Government's policy to provide adequate and affordable housing for its citizens got the needed boost few years ago, immediately after the banking consolidation programme. Private developers left no stone unturned in their bid to secure the much sort after land. In the end, housing projects began to spring up in major cities across the country due to heavy financial backing from banks. Banks were able to finance these projects because of tremendous financial outlay at their disposal, courtesy of the banking consolidation exercise. At the end of the consolidation programme, housing and property business became lucrative for any individual to jump into as banks began to finance housing projects and other urban infrastructure like shopping malls and international market construction. The trend has changed in the last couple of months.
Recently , things have began to look down for estate developers at the start of the global economic meltdown and became worst after the Sanusi led banking system sanitisation as most banks have since stopped funding private housing development across the country.

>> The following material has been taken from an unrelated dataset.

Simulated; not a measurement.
{"material": "Im-3m Li(110) on Fm-3m CaF₂(111)", "family": "metals on semiconductors and insulators", "design": {"substrate": "CaF2", "film": "Li", "fit": 1}, "method": "One abrupt interface between two stoichiometric slabs in vacuum, at 0 K, with the film strained to the substrate. Indices are on the axes of each space group's standard setting. Each crystal was relaxed beforehand in r²SCAN+rVV10 in VASP. The learned potential PET-MAD ranked its faces and endings, and with D3 chose the arrangement, and but for magnetic metals and some other magnets set the film's thinning and inner displacements and each slab's far face, which DFT holds as they are. r²SCAN+rVV10 in our DFT code (PAW, 480 eV, dipole correction) relaxed up to 6 Å on each side of the interface, and the same atoms of each slab alone, for up to three pairs of endings. The values are those of the pair with the highest work of separation less the cost of its two cuts, which is the potential's less what the bare slabs gain in DFT. Band edges are those of the unstrained bulk crystals in HSE06, plus any spin–orbit shift from r²SCAN in VASP, lined up by the atoms' potentials in each slab's middle, and followed to the interface along any field there.", "check_against_measurements": {"summary": "The barriers were compared with published measurements on 249 pairs, whatever face was measured and with a pair's two barriers related by its measured gap, and were 0.45 eV off for electrons and 0.53 for holes (root mean square), with the largest misses on wide gaps. Their differences between two substrates under one metal beat predicting none, though for electrons only narrowly without the gaps of over 5 eV, but those between two metals on one substrate didn't: they were 0.44 eV off against 0.38, though 70% of those measured at 0.2 eV or more had the right sign. The works were compared with those of 62 pairs, mostly from liquid drops on ceramics or glass and then raised by 28% (the median by which the solid metals' calculated surface energies exceed their liquids' measured surface tensions), and were 0.76 J/m² too high on average, most of all on nitrides, SiC and diamond, and their differences were worse than predicting none (1.04 against 0.54 J/m²). The dipole is unchecked. Where two metals' barriers were calculated to differ by 0.65 eV or more, the measured difference was typically a third of that, so a ranking of metals is the calculation's, and may not hold in real contacts. The 25 electron barriers that were calculated at 0.6 eV or less, with 1.5 eV or more for holes, were 0.5 eV too low on average. About a fifth of the library was added after this comparison: most of its magnets, ordered alloys and semimetals, every crystal of over 24 atoms, and those with Pr, Nd or a noble gas. Eleven electron barriers with those metals, seven of them Cr's, were then 0.77 eV off, or 0.43 without Cr on BN, which was 2.2 eV too low. Three more were stopped unfinished.", "properties": {"electron barrier": {"bar": "missed, with an error in a change of substrate of 0.63 eV, against a bar of 0.40 and 1.31 for predicting no change", "least_change_taken_as_resolved": "0.65 eV"}, "hole barrier": {"bar": "missed, with an error in a change of substrate of 0.80 eV, against a bar of 0.40 and 1.71 for predicting no change", "least_change_taken_as_resolved": "0.8 eV"}}, "failed": {"a barrier's change between two metals on one substrate": "an error of 0.44 eV, against a bar of 0.40 and 0.38 for predicting no change", "work of separation": "an error in a change of 1.04 J/m², against a bar of 0.45 and 0.54 for predicting no change"}}, "known_limit": "Against measurements of liquid metals on crystals with a gap, this method's works of separation did worse than predicting no change. They are those of ideal, clean faces, and can be many times the measured ones, above all on diamond, SiC and nitrides. Our DFT code often warns that a k-mesh, which is shifted off Γ, lacks the crystal's symmetry. For 107 bulk crystals with that warning, the HSE06 gaps were within 0.1 eV of VASP's. Its effect on the slabs is untested.", "warnings": ["Nothing tests how far the two crystals would react in time, or whether this interface could be grown. Other faces, endings or oxygen contents can give very different values."], "substrate": {"formula": "CaF2", "space_group": "Fm-3m", "lattice_lengths_A": [5.427, 5.427, 5.427], "face": "(111)", "cells_in_the_ending": 1, "outer_planes_before_relaxing": "F, Ca at 0.8 Å, F at 1.6 Å", "on_the_relaxed_bare_face": "each element's outermost atom lies at a depth of 0.0 Å for F and 0.8 Å for Ca", "hse06_gap_eV": 9.49, "r2scan_rvv10_gap_without_spin_orbit_coupling_eV": 7.94, "spin_orbit_coupling_included": false, "bare_ionisation_energy_eV": 9.66, "bare_electron_affinity_eV": 0.16}, "film": {"formula": "Li", "space_group": "Im-3m", "lattice_lengths_A": [3.474, 3.474, 3.474], "face": "(110)", "cells_in_the_ending": 1, "outer_planes_before_relaxing": "Li, Li at 2.5 Å", "note": "The lattice lengths are the unstrained crystal's, and the bare levels the strained film's.", "bare_work_function_eV": 3.27}, "fit": "9 cells of Li(110) on 6 of CaF₂(111), with [3-3-1] along [10-1], in 76.5 Å² and 153 atoms; the film is strained by +2.8% and −3.1% in the plane and +0.8% along its normal", "values": {"electron_barrier_eV": 1.47, "hole_barrier_eV": 8.02, "work_of_separation_J_per_m2": 0.37, "shortest_distance_across_A": 1.91, "interface_dipole_eV": 1.64}, "standard_errors": {}, "definitions": {"electron_barrier_eV": "The substrate's conduction edge less the Fermi level.", "hole_barrier_eV": "The Fermi level less the substrate's valence edge.", "work_of_separation_J_per_m2": "The energy to part the interface into two relaxed slabs, with the film still strained.", "shortest_distance_across_A": "The shortest distance between an atom of the substrate and one of the film.", "interface_dipole_eV": "How far joining raises the film's levels against the substrate's, from where a common vacuum level puts them."}, "search": ["the learned potential PET-MAD, with D3's dispersion, relaxed 32 placings, and has a work of separation of 0.91 J/m² for this one", "CaF₂ ends, before relaxing and in one cell of its face, in F, Ca at 0.8 Å, F at 1.6 Å"], "other_endings": [], "bonding": "shortest distance across 1.91 Å (Li–F, the film's atom first); contacts within 1.17 times their covalent radii and 0.7 Å of both atoms' shortest: Li–F 9.1 per nm² at 1.91–2.05 Å, Li–Ca 1.3 per nm² at 3.54 Å", "structure": {"cell_A": [[-7.675, 0.0, 0.0], [1.919, -9.97, 0.0], [0.0, 0.0, 43.2]], "symbols": "F Ca F F Ca F F Ca F F Ca F F Ca F F Ca F F Ca F F Ca F F Ca F F Ca F F Ca F F Ca F F Ca F F Ca F F Ca F F Ca F F Ca F F Ca F F Ca F F Ca F F Ca F F Ca F F Ca F F Ca F F Ca F F Ca F F Ca F F Ca F F Ca F F Ca F F Ca F F Ca F F Ca F F Ca F F Ca F F Ca F Li Li Li Li Li Li Li Li Li Li Li Li Li Li Li Li Li Li Li Li Li Li Li Li Li Li Li Li Li Li Li Li Li Li Li Li Li Li Li Li Li Li Li Li Li", "substrate_atoms": 108, "positions_from_the_learned_potential_A": [[-3.83, -6.64, 7.04], [-1.92, -5.54, 7.85], [-3.83, -4.43, 8.64], [-1.92, -5.54, 10.18], [-3.84, -4.43, 10.97], [-3.84, -6.65, 11.76], [-3.84, -4.43, 13.33], [-3.84, -6.65, 14.11], [-1.92, -5.54, 14.9], [-3.84, -6.65, 16.46], [-1.92, -5.54, 17.25], [-3.84, -4.43, 18.03], [-1.92, -5.52, 19.67], [-3.84, -4.41, 20.31], [-3.86, -6.63, 21.18], [-3.85, -4.4, 22.78], [-3.85, -6.6, 23.43], [-1.9, -5.54, 24.49], [-5.75, -3.32, 7.04], [-3.84, -2.22, 7.85], [-5.75, -1.11, 8.64], [-3.84, -2.22, 10.18], [-5.76, -1.11, 10.97], [-5.76, -3.32, 11.76], [-5.76, -1.11, 13.33], [-5.76, -3.32, 14.11], [-3.84, -2.22, 14.9], [-5.76, -3.32, 16.46], [-3.84, -2.22, 17.25], [-5.76, -1.11, 18.03], [-3.84, -2.2, 19.66], [-5.76, -1.1, 20.33], [-5.76, -3.27, 21.23], [-5.69, -1.13, 23.05], [-5.78, -3.37, 23.49], [-3.6, -2.71, 24.96], [0.0, -6.64, 7.04], [-5.75, -5.54, 7.85], [0.0, -4.43, 8.64], [-5.76, -5.54, 10.18], [-0.0, -4.43, 10.97], [0.0, -6.65, 11.76], [0.0, -4.43, 13.33], [0.0, -6.65, 14.11], [-5.76, -5.54, 14.9], [0.0, -6.65, 16.46], [-5.76, -5.54, 17.25], [0.0, -4.43, 18.03], [-5.75, -5.52, 19.66], [0.01, -4.42, 20.31], [0.01, -6.66, 21.17], [0.03, -4.46, 22.74], [-0.0, -6.64, 23.42], [-5.76, -5.57, 24.51], [-1.91, -3.32, 7.04], [0.0, -2.22, 7.85], [-1.91, -1.11, 8.64], [0.0, -2.22, 10.18], [-1.92, -1.11, 10.97], [-1.92, -3.32, 11.76], [-1.92, -1.11, 13.33], [-1.92, -3.32, 14.11], [0.0, -2.22, 14.9], [-1.92, -3.32, 16.46], [0.0, -2.22, 17.25], [-1.92, -1.11, 18.03], [-0.0, -2.2, 19.65], [-1.92, -1.11, 20.34], [-1.91, -3.29, 21.22], [-1.98, -1.12, 23.02], [-1.88, -3.39, 23.46], [-0.0, -2.44, 24.54], [-1.91, -9.97, 7.04], [0.0, -8.86, 7.85], [-1.91, -7.75, 8.64], [0.0, -8.86, 10.18], [-1.92, -7.75, 10.97], [-3.84, -0.0, 11.76], [-1.92, -7.75, 13.33], [-3.84, 0.0, 14.11], [0.0, -8.86, 14.9], [-3.84, 0.0, 16.46], [0.0, -8.86, 17.25], [-1.92, -7.75, 18.03], [0.01, -8.89, 19.67], [-1.92, -7.75, 20.31], [-3.85, -0.01, 21.26], [-1.93, -7.7, 22.73], [-1.94, -9.84, 23.53], [-0.11, -8.72, 24.5], [-5.75, -9.97, 7.04], [-3.84, -8.86, 7.85], [-5.75, -7.75, 8.64], [-3.84, -8.86, 10.18], [-5.76, -7.75, 10.97], [0.0, -0.0, 11.76], [-5.76, -7.75, 13.33], [0.0, 0.0, 14.11], [-3.84, -8.86, 14.9], [0.0, 0.0, 16.46], [-3.84, -8.86, 17.25], [-5.76, -7.75, 18.03], [-3.85, -8.88, 19.67], [-5.76, -7.77, 20.33], [0.01, -0.07, 21.35], [-5.76, -7.78, 22.81], [-5.76, -9.97, 23.66], [-3.79, -8.66, 24.51], [-1.76, -5.34, 36.16], [-1.44, -7.0, 33.77], [-1.76, -5.34, 31.34], [-1.37, -7.11, 28.74], [-1.74, -5.54, 26.32], [-4.53, -4.24, 36.16], [-4.21, -5.9, 33.77], [-4.53, -4.24, 31.34], [-4.03, -5.85, 28.65], [-4.17, -3.75, 26.41], [1.01, -6.45, 36.16], [1.33, -8.11, 33.77], [1.01, -6.45, 31.34], [1.42, -7.77, 28.89], [-6.0, -6.01, 26.31], [-1.12, -8.67, 36.16], [-2.72, -0.36, 33.77], [-1.12, -8.67, 31.34], [-2.74, -0.35, 28.82], [-0.49, -8.58, 26.3], [-3.89, -7.56, 36.16], [-3.57, -9.22, 33.77], [-3.89, -7.56, 31.34], [-3.59, -9.11, 29.09], [-3.71, -8.23, 26.31], [1.65, -9.78, 36.16], [0.05, -1.47, 33.77], [1.65, -9.78, 31.34], [0.14, -1.63, 29.1], [1.7, -9.85, 27.3], [-2.4, -2.02, 36.16], [-2.08, -3.68, 33.77], [-2.4, -2.02, 31.34], [-2.04, -3.58, 28.73], [-2.6, -1.75, 26.3], [-5.17, -0.91, 36.16], [-4.85, -2.57, 33.77], [-5.17, -0.91, 31.34], [-4.86, -2.76, 29.03], [-5.16, -0.93, 27.09], [0.37, -3.13, 36.16], [0.69, -4.79, 33.77], [0.37, -3.13, 31.34], [0.66, -4.76, 28.7], [0.2, -2.72, 26.35]], "relaxed_positions_A": [[-3.83, -6.64, 7.04], [-1.92, -5.54, 7.85], [-3.83, -4.43, 8.64], [-1.92, -5.54, 10.18], [-3.84, -4.43, 10.97], [-3.84, -6.65, 11.76], [-3.84, -4.43, 13.33], [-3.84, -6.65, 14.11], [-1.92, -5.54, 14.9], [-3.84, -6.65, 16.46], [-1.92, -5.54, 17.25], [-3.84, -4.43, 18.03], [-1.92, -5.53, 19.59], [-3.84, -4.42, 20.36], [-3.85, -6.63, 21.14], [-3.84, -4.41, 22.69], [-3.84, -6.6, 23.47], [-1.89, -5.53, 24.3], [-5.75, -3.32, 7.04], [-3.84, -2.22, 7.85], [-5.75, -1.11, 8.64], [-3.84, -2.22, 10.18], [-5.76, -1.11, 10.97], [-5.76, -3.32, 11.76], [-5.76, -1.11, 13.33], [-5.76, -3.32, 14.11], [-3.84, -2.22, 14.9], [-5.76, -3.32, 16.46], [-3.84, -2.22, 17.25], [-5.76, -1.11, 18.03], [-3.84, -2.2, 19.61], [-5.76, -1.11, 20.42], [-5.75, -3.31, 21.18], [-5.66, -1.15, 22.85], [-5.74, -3.35, 23.56], [-3.63, -2.71, 24.79], [0.0, -6.64, 7.04], [-5.75, -5.54, 7.85], [0.0, -4.43, 8.64], [-5.76, -5.54, 10.18], [-0.0, -4.43, 10.97], [0.0, -6.65, 11.76], [0.0, -4.43, 13.33], [0.0, -6.65, 14.11], [-5.76, -5.54, 14.9], [0.0, -6.65, 16.46], [-5.76, -5.54, 17.25], [0.0, -4.43, 18.03], [-5.75, -5.54, 19.59], [0.01, -4.42, 20.36], [0.0, -6.65, 21.12], [0.04, -4.46, 22.68], [0.01, -6.64, 23.44], [-5.77, -5.59, 24.32], [-1.91, -3.32, 7.04], [0.0, -2.22, 7.85], [-1.91, -1.11, 8.64], [0.0, -2.22, 10.18], [-1.92, -1.11, 10.97], [-1.92, -3.32, 11.76], [-1.92, -1.11, 13.33], [-1.92, -3.32, 14.11], [0.0, -2.22, 14.9], [-1.92, -3.32, 16.46], [0.0, -2.22, 17.25], [-1.92, -1.11, 18.03], [0.0, -2.2, 19.6], [-1.92, -1.1, 20.43], [-1.9, -3.32, 21.16], [-2.02, -1.14, 22.84], [-1.87, -3.37, 23.48], [0.0, -2.34, 24.29], [-1.91, -9.97, 7.04], [0.0, -8.86, 7.85], [-1.91, -7.75, 8.64], [0.0, -8.86, 10.18], [-1.92, -7.75, 10.97], [-3.84, -0.0, 11.76], [-1.92, -7.75, 13.33], [-3.84, 0.0, 14.11], [0.0, -8.86, 14.9], [-3.84, 0.0, 16.46], [0.0, -8.86, 17.25], [-1.92, -7.75, 18.03], [0.01, -8.88, 19.61], [-1.92, -7.75, 20.36], [-3.85, 0.02, 21.18], [-1.93, -7.7, 22.67], [-1.95, -9.86, 23.55], [-0.07, -8.76, 24.27], [-5.75, -9.97, 7.04], [-3.84, -8.86, 7.85], [-5.75, -7.75, 8.64], [-3.84, -8.86, 10.18], [-5.76, -7.75, 10.97], [0.0, -0.0, 11.76], [-5.76, -7.75, 13.33], [0.0, 0.0, 14.11], [-3.84, -8.86, 14.9], [0.0, 0.0, 16.46], [-3.84, -8.86, 17.25], [-5.76, -7.75, 18.03], [-3.85, -8.88, 19.61], [-5.76, -7.78, 20.4], [0.0, -0.05, 21.28], [-5.76, -7.76, 22.71], [-5.76, -9.98, 23.72], [-3.83, -8.72, 24.29], [-1.75, -5.35, 36.15], [-1.43, -7.01, 33.76], [-1.75, -5.35, 31.32], [-1.36, -7.15, 28.67], [-1.76, -5.56, 26.21], [-4.52, -4.24, 36.15], [-4.2, -5.9, 33.76], [-4.52, -4.24, 31.32], [-4.01, -5.88, 28.59], [-4.18, -3.7, 26.39], [1.02, -6.46, 36.15], [1.34, -8.12, 33.76], [1.02, -6.46, 31.32], [1.44, -7.8, 28.88], [-5.97, -5.99, 26.2], [-1.11, -8.67, 36.15], [-2.71, -0.36, 33.76], [-1.11, -8.67, 31.32], [-2.75, -0.37, 28.83], [-0.44, -8.61, 26.16], [-3.88, -7.56, 36.15], [-3.56, -9.22, 33.76], [-3.88, -7.56, 31.32], [-3.57, -9.15, 29.09], [-3.72, -8.34, 26.21], [1.66, -9.78, 36.15], [0.06, -1.47, 33.76], [1.66, -9.78, 31.32], [0.13, -1.59, 29.12], [1.68, -9.86, 27.25], [-2.39, -2.02, 36.15], [-2.07, -3.69, 33.76], [-2.39, -2.03, 31.32], [-2.05, -3.53, 28.71], [-2.66, -1.71, 26.29], [-5.16, -0.92, 36.15], [-4.84, -2.58, 33.76], [-5.16, -0.92, 31.32], [-4.86, -2.73, 29.06], [-5.22, -0.97, 27.06], [0.38, -3.13, 36.15], [0.7, -4.79, 33.76], [0.38, -3.13, 31.32], [0.66, -4.71, 28.6], [0.17, -2.63, 26.24]], "largest_force_eV_per_A": 0.058}, "run_times": ["structure search with the learned potential PET-MAD and D3 (153 atoms): 268 s on 16 vCPUs (Intel Xeon).", "r²SCAN+rVV10 potentials and edges of a bulk crystal in our DFT code (3 atoms): 9 s on 16 vCPUs (Intel Xeon).", "HSE06 band edges of a bulk crystal in our DFT code (3 atoms): 5 s on 16 vCPUs (Intel Xeon).", "r²SCAN+rVV10 relaxation of a slab in our DFT code, 2 runs (108 to 153 atoms): 159 to 355 s each on 16 vCPUs (Intel Xeon).", "r²SCAN+rVV10 single point of a slab in our DFT code, 2 runs (108 to 153 atoms): 228 to 382 s each on 16 vCPUs (AMD EPYC, Intel Xeon).", "r²SCAN+rVV10 relaxation of a slab in our DFT code (45 atoms): 73 s on 16 vCPUs (Intel Xeon).", "r²SCAN+rVV10 single point of a slab in our DFT code (45 atoms): 81 s on 16 vCPUs (AMD EPYC)."]}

The financial crunch weighing down on the property segment of the economy has reached a level that has literally compelled players in the sector to speak up. One of them, Mr. Kayode Oyewole, Managing Director of Amorit International Ltd., at the commissioning of Amorite housing estate recently in Abuja warned that unless banks begin to finance housing projects in the next one year, a huge crisis looms in the housing sector of the economy, which will take another five years to emerge from the consequences. According to him, the federal government had early in the year made known its focus in the development and delivery of decent and affordable houses in the next five years. And it should be done with greater emphasis on supporting the private developers and encourage banks to extend credit facilities to the developers, he stated.
Worried by the stifling financial squeeze in the real estate sector, Mr. Sarumi Adeda, an estate developer disclosed that about 50,000 houses were scheduled for completion before the end of the year across the country by private developers but the Sanusi led reform prevented the banks from releasing the funds. He stated that some of the banks who were really funding housing projects across the country are those seriously involved in the financial crisis. According to him, banks like Oceanic, Intercontinental and Bank PHB are surviving on the life-line from the CBN, a situation that has hindered lending to estate developers. A way out of the quagmire, in Adeda's estimation, is for the government and CBN to prevail on the banks to start funding housing projects if government is serious on realising its objective of providing affordable and adequate houses to its teeming population as mass housing project require multi-billion naira investments that an individual cannot afford to bank-roll.
For Kennedy Osuagwu, a chartered accountant and financial consultant, the current banking crisis in the country has impacted negatively on the housing sector as almost all the mass housing projects going on in the country has been stopped abruptly due to financial crunch. According to him, some banks were very keen in financing housing projects until the sudden bank reform by the new CBN Governor shocked the banking sector and brought it to a standstill.
Although he commended the ongoing reforms as being timely and in the right direction, Osuagwu pointed out that the apex bank should have carried it out in a gradual manner, which would have ameliorated the shock now being experienced by the banks with its attendant ripple effects on the economy. In his view, because banks were not prepared for the fate that has befallen them, they have resorted to panic measures to stay afloat and in the process, have stopped financing mega projects like mass housing schemes.
He reasoned that the country will have to wait for at least the next one year before banks will be really willing to fund mega businesses.
Mr. Osuagwu noted that Sanusi's failure to put in place a sort of financial shock absorber before embarking on the reform has led to a slow down in the economic growth indices of the country, stressing that the housing sector which is in the state of comatose is one of the growth drivers of any economy.
He stated that only the presence of a vibrant financial sector can guarantee a long- term credit that will enable the housing sector and others affected by the reform's shock to regain their shape.
The financial industry's inability to grant long term credit to the relevant sectors of the economy has been attributed to the short term fund at the disposal of the banks.